Purpose. To carry out a parametric analysis of superconducting toroidal magnetic systems with a discrete winding, establishing the possibility of using an idealized model in the form of a toroidal current surface and an approximate method for determining the level of fields of scattering of a real magnetic system. Methodology. The calculation of the distribution of the magnetic flux density in the winding, the field of scattering and energy of the storage’s field was carried out using asymptotic methods for solution of the problems of electrodynamics in systems with massive curvilinear conductors with current. An iterative calculation procedure was used to determine the dimensionless characteristics. Results.

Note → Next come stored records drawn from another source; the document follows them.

TiNb$_{15}$ intermetallic (Pm$\bar{3}$m)
functional: vdW-DF-cx
theoretical electronic band gap: 0.00 eV

ZnSnO$_3$ (zinc tin oxide) (R32)
functional: r2SCAN+rVV10
theoretical electronic band gap: 1.88 eV
experiment: ZnSnO3 (R-3): optical gap = 3.7 eV (at an unstated temperature, by optical absorption)

ScAl$_4$N$_5$ (scandium aluminum nitride) (Immm), (001) biaxial strain, ε$_∥$ = -3.6%, ε$_⊥$ = 0
functional: GGA-PBEsol
theoretical electronic band gap: 1.36 eV
experiment: Al0.8Sc0.2N (alloy, P63mc): band gap = 5.0 eV (film, absorption edge from spectroscopic ellipsometry)

CuSb (copper antimonide) (P2$_1$/m), under 8 GPa pressure
functional: HSE
theoretical electronic band gap: 0.00 eV

In$_5$Ga$_3$Se$_7$S (P3m1)
functional: HSE12s
theoretical electronic band gap: 1.38 eV

LuAlB$_2$O$_6$ (R$\bar{3}$)
functional: TASK
theoretical electronic band gap: 7.64 eV

Au$_2$AlGaS$_4$ (gold aluminum gallium sulfide) (I222)
functional: r2SCAN0
theoretical electronic band gap: 2.85 eV

BiSeCl (P21/m)
functional: MVS
theoretical electronic band gap: 1.84 eV

TiBr$_2$Cl (Amm2), (100) plane strained biaxially by +0.5%
functional: HSE06+D3
theoretical electronic band gap: 1.71 eV

BaVH6 (R-3)
functional: optB88-vdW+SOC
theoretical electronic band gap: 0.00 eV

wurtzite-stannite Ag$_2$HgGeS$_4$
functional: HSE
theoretical electronic band gap: 1.40 eV

IrNiSi (iridium nickel silicide) (P4/nmm)
functional: optB88-vdW
theoretical electronic band gap: 0.00 eV

HfTi2Si3 (C2/c)
functional: HSE12s+SOC
theoretical electronic band gap: 0.00 eV

N-Nb2O5 (C2/m), -1% biaxial strain in the (001) plane
functional: HSE
theoretical electronic band gap: 3.27 eV
experiment: unstrained Nb2O5 (amorphous): band gap = 3.4 eV

PbCdTe$_2$ (lead cadmium telluride) (P3m1)
functional: HSE06@PBE
theoretical electronic band gap: 1.22 eV

Nb11V (Cmmm)
functional: HSE12s
remark: doubtful: it relaxed to a cell whose proportions differ from the given one's by over 8%
theoretical electronic band gap: 0.00 eV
First-principles data

Crystal, Space group, System, Functional, Surface energy per unit area [J m⁻²]
BaPdP(110) slab, P2_13, -, r2SCAN, 0.71
hexagonal copper(II) sulfide(11-20) slab, -, -, r2SCAN, 0.48
Au2Be(001) slab, I4/mcm, alt. termination, PBE, 0.93
La3Tl, Pm-3m, (100) surface, PBE, 0.76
Calculated properties

When the gas-phase bond fission of RhO(OH) yielding Rh(OH) + O is calculated with ωB97M-V//ωB97X-D3(BJ) (remark: not checked against measurements; unsure, as CCSD(T) disagrees), the BDE(0 K) is 3.86 eV.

Computed values

Compound & Space group & Theory & Result \\
\hline
Y$_3$GeC & Pm$\bar{3}$m, no. 221 & PET-MAD-S 1.6 (machine-learned potential) & volume per atom 22.2 Å^3/atom \\
V$_2$Co$_2$Au & P4/mbm, no. 127 & MACE-MPA-0 (machine-learned potential) & softest optical mode frequency at q = 0 (negative if unstable) 67.27 cm^-1 \\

DFT results

In3AlGa3SbAs6 [Cm] by evGW@r2SCAN => calculated band gap 0.75 eV
W2MoAl [Ama2] by r2SCAN => formation energy -0.14 eV/atom
L12 TaCo3 [Pm-3m] by PBEsol+SOC => density of states within about 0.4 eV of the Fermi level 1.097 states/eV per atom
MgAgCl3 [R-3], +4.5% biaxial strain in the (0001) plane, other dimensions held by PBEsol (remark: doubtful: two programs disagree under PBEsol) => birefringence (extraordinary less ordinary index) -0.122
Cu3AgIn [Cm], at 10 GPa by PET-OMAD-S (machine-learned potential) (remark: doubtful: it relaxed to a cell whose proportions differ from the given one's by over 8%) => volume 13.3 Å³/atom
trigonal Zr5MoN6 [P-3m1] by rMS-RPBEl => formation energy -1.34 eV/atom
monoclinic Mg2Zn2Se3S [C2] by r2SCAN => volume 23.6 Å³/atom
LiInGeF6 [P312] by r2SCAN => volume 15.1 Å³/atom
tetragonal Nb3Au2 [I4/mmm], +1.2% (001) biaxial strain by HSE06 => lowest optical phonon at the zone centre (negative if imaginary) 94.90 cm⁻¹
hexagonal K4Na2AsBi [P-6m2] by r2SCAN0 => calculated smallest direct gap 1.270 eV
RbBaP [P63/mmc] by AM05 => calculated smallest direct gap 0.894 eV
rhombohedral SrZrO3 [R3c] by LDA => calculated smallest direct gap 3.753 eV
Sn4Ge2SeS5 [Cm] by PBEsol => formation energy -0.39 eV/atom
beta-TeO3, +3% uniaxial strain parallel to [0001] by r2SCAN+D3(BJ) => lowest optical phonon at the zone centre (negative if imaginary) 219.5 cm⁻¹, mean electronic relative permittivity 4.639, long-wavelength refractive index (mean over directions) 2.154
orthorhombic SrO4Br2 [Ccce], same cell size and shape as SrO4Cl2 by rVV10 => lowest optical phonon at the zone centre (negative if imaginary) 64.56 cm⁻¹
orthorhombic MgSn2P2 [Cmc2_1] by vdW-DF3-opt2 => volume 24.5 Å³/atom
orthorhombic In5As3S2O [Pmm2] by r2SCAN => hole mass (harmonic mean over directions) 0.174 m_e, highest zone-centre vibration of the computed cell 721.8 cm⁻¹
MoNbRuCu [P2/m] by PBEsol => Poisson's ratio (Hill average) 0.343, longitudinal speed of sound in a polycrystal 5.898 km/s, transverse speed of sound in a polycrystal 2.885 km/s, elastic Debye temperature 396.7 K
2H-AgInO2 [P63/mmc] by r2SCAN => volume 14.8 Å³/atom [measured: AgInO2 (R-3m): volume = 14.63 Å³/atom (diffraction)]
TiNbCoAl5 [P4/mmm] by r2SCAN => density of states within about 0.2 eV of the Fermi level 0.529 states/eV per atom
monoclinic Ca4Si2Se7S [Pm] by PET-OMat-S (machine-learned potential) => formation energy -1.34 eV/atom
monoclinic InGaSb2Se2 [Pm] by HSE06+D3(BJ) => energy of mixing from InSbSe and GaSbSe in the Pm structure 8.612 meV/atom
rhombohedral CaPbTe2 [R-3m] by r2SCAN => electron effective mass 0.23 m_e
Ta5Pb [Cmmm] by PBEsol => density of states within about 0.2 eV of the Fermi level 0.729 states/eV per atom, shear modulus (Hill average) 65.13 GPa, Young's modulus (Hill average) 175.2 GPa, Poisson's ratio (Hill average) 0.345, longitudinal speed of sound in a polycrystal 4.062 km/s, transverse speed of sound in a polycrystal 1.975 km/s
Within r2SCAN+rVV10, polar orthorhombic (Pca21) ZrO2 with Y on 6.25% of the cation sites and compensating vacancies on 1.56% of the O sites ((001) film at -2% biaxial strain, one quasi-random Zr30Y2O63 cell, uniform polarization reversal with the polar and spacer layers swapping roles) is found to have a volume per cation at the transition state of 33.33 Å3 and a calculated VBM–CBM gap (at the transition state) of 3.97 eV.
We ran PBE+D3(BJ) on tin magnesium oxide (SnMgO2) [P4mm] and found that its atomic volume is 17.1 Å³ per atom.

When Sn2SSe [Pmn2_1] is calculated with DFT (LDA), the atomic volume is 24.3 Å³ per atom.

We ran DFT (r2SCAN) on Ge3C [P2/m] (+2.4% biaxial strain in the (001) plane) and found that its d_max from C to its first coordination shell is 1.503 Å and its relative change in the (001) interplanar spacing is -1.460 %.

When zincblende TaC is calculated with DFT-PBEsol, the E_form is -0.05 eV per atom. In experiments on TaC (Fm-3m), the formation enthalpy is -142 kJ/mol (298 K).

We ran DFT-PBE on an ultrathin sheet of tungsten oxide (WO2) and found that its conduction band minimum below the vacuum level is 4.97 eV.

When lead lanthanum zirconium oxide (PbLa2ZrO6) [P2_1/c] is calculated with HSE06@PBE, the calculated E_g is 1.95 eV.

When KLaTi2O6 [Fm-3m] is calculated with hybrid DFT (HSE06), the calculated E_g is 3.27 eV.

We ran DFT-PBEsol on zirconium tantalum niobium nitride (ZrTaNb4N6) [C2/m] (at 5 GPa) and found that its D(E) averaged from about 0.4 eV below to about 0.4 eV above E_F is 0.320 states/eV per atom.

We ran DFT-PBEsol on scandium aluminum nitride (ScAlN2) [P4/mmm] and found that its Voigt–Reuss–Hill shear modulus is 177.7 GPa, its aggregate Young's modulus Y (VRH) is 422.8 GPa, its single-crystal elastic constant C11 is 487.5 GPa, its single-crystal elastic constant C12 is 65.05 GPa and its single-crystal elastic constant C13 is 133.4 GPa.

When WMoS4 [P-6m2] is calculated with DFT (LDA) (remark: doubtful: it includes the strain energy of another functional's geometry), the E_form is -1.06 eV per atom.

We ran DFT-PBE on HfSi4Ge5 [I-4m2] and found that its E_form is 0.17 eV per atom.

When cesium manganese nickel iodide (Cs2MnNiI6) [P-3m1] (-3.6% uniaxial strain along [1-100]) is calculated with B3LYP, the total magnetic moment per atom is 0.30 μB per atom.

When copper cadmium tin oxide (Cu2CdSnO4) [C2/m] (-2% biaxial strain in the (001) plane) is calculated with PET-MAD-S 1.6 (machine-learned potential), the atomic volume is 13.7 Å³ per atom.

When zirconium tin sulfide (ZrSnS4) [Imma] is calculated with DFT-PBEsol, the E_form is -1.09 eV per atom.

When cadmium zinc sulfide (CdZnS2) [P3m1] (-1.2% biaxial strain in the (10-10) plane) is calculated with revPBE, the calculated E_g is 1.41 eV.

When indium gallium aluminum phosphide (InGaAl3P5) [Imm2] (on the lattice of InGaAl3As5) is calculated with DFT-PBEsol, the electron band mass is 0.12 mₑ.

The dimensionless characteristics of a toroidal magnetic system with a winding in the form of individual superconducting coils of circular shape are calculated. The results are obtained depending on the value of the storage's energy capacity for various values of the relative radial size of the torus. For a toroidal superconducting storage device with energy capacity of 450 MJ, enough to perform the function of damping irregular oscillations of power transmitted over the transmission line, magnetic fields of scattering are calculated for different numbers of coils and torus section sizes. Originality. Based on a comparison of the values of dimensionless characteristics calculated for a system with individual coils, and for an idealized mathematical model of a continuous current surface, it was established that the relative deviation of the dimensionless characteristics does not exceed 10 %. In contrast to the idealized model, the magnetic field of a toroidal system composed of individual coils spreads beyond the toroidal surface and decreases the faster, the smaller the relative radial sectional size of the torus, the greater the number of coils used and the closer they are to each other. Practical value. The results obtained for dimensionless characteristics allow to conclude that the idealized model can be used at the first stage of the development of a superconducting inductive storage. The estimation of the field of scattering can be made on the basis of a simple model of unidirectional current filaments.